Aravind Balakrishnan, Master’s candidate
David R. Cheriton School of Computer Science
The behaviour planning subsystem, which is responsible for high-level decision making and planning, is an important aspect of an autonomous driving system. There are advantages to using a learned behaviour planning system instead of traditional rule-based approaches. However, high quality labelled data for training behaviour planning models is hard to acquire. Thus, reinforcement learning (RL), which can learn a policy from simulations, is a viable option for this problem. However, modelling inaccuracies between the simulator and the target environment, called the ‘transfer gap,’ hinders its deployment in a real autonomous vehicle. High-fidelity simulators, which have a smaller transfer gap, come with large computational costs that are not favourable for RL training. Therefore, we often have to settle for a fast, but lower fidelity simulator that often exacerbates the transfer learning problem.

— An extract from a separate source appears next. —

Estimated by a model fitted to DFT

We ran estimated r2SCAN+rVV10 on Pnma PdGe(101) on P63/m Nb3Se4(11-20) and found that its work per unit area to separate the interface into two free surfaces is 1.27 J/m^2. When the P4/mmm TiAlN2(001) [rock salt (100)]/R-3m CdCN2(01-12) interface is calculated with estimated r2SCAN+rVV10 (remark: this method failed a lab check: work of separation), the work per unit area to separate the interface into two free surfaces is 1.43 J/m^2.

In this thesis, we study how a low-fidelity 2D simulator can be used in place of a slower 3D simulator for training RL behaviour planning models and analyze the resulting policies in comparison with a rule-based approach. We develop WiseMove, an RL framework for autonomous driving research that supports hierarchical RL, to serve as the low-fidelity source simulator. A transfer learning scenario is set up from WiseMove to an Unreal-based simulator for the Autonomoose system to study and close the transfer gap.
We find that perception errors in the target simulator contribute the most to the transfer gap. These errors, when naively modelled in WiseMove, provide a policy that performs better in the target simulator than a carefully constructed rule-based policy. Applying domain randomization on the environment yields an even better policy. The final RL policy reduces the failures due to perception errors from 10% to 2%. We also observe that the RL policy has less reliance on the velocity compared to the rule-based algorithm as it is unreliable in the target simulator. To understand the exact learned behaviour, we also distill the RL policy using a decision tree to obtain an interpretable rule-based policy. We show that constructing a rule-based policy manually to efficiently handle perception errors is not trivial. Future work can explore more driving scenarios under fewer constraints to further validate this result.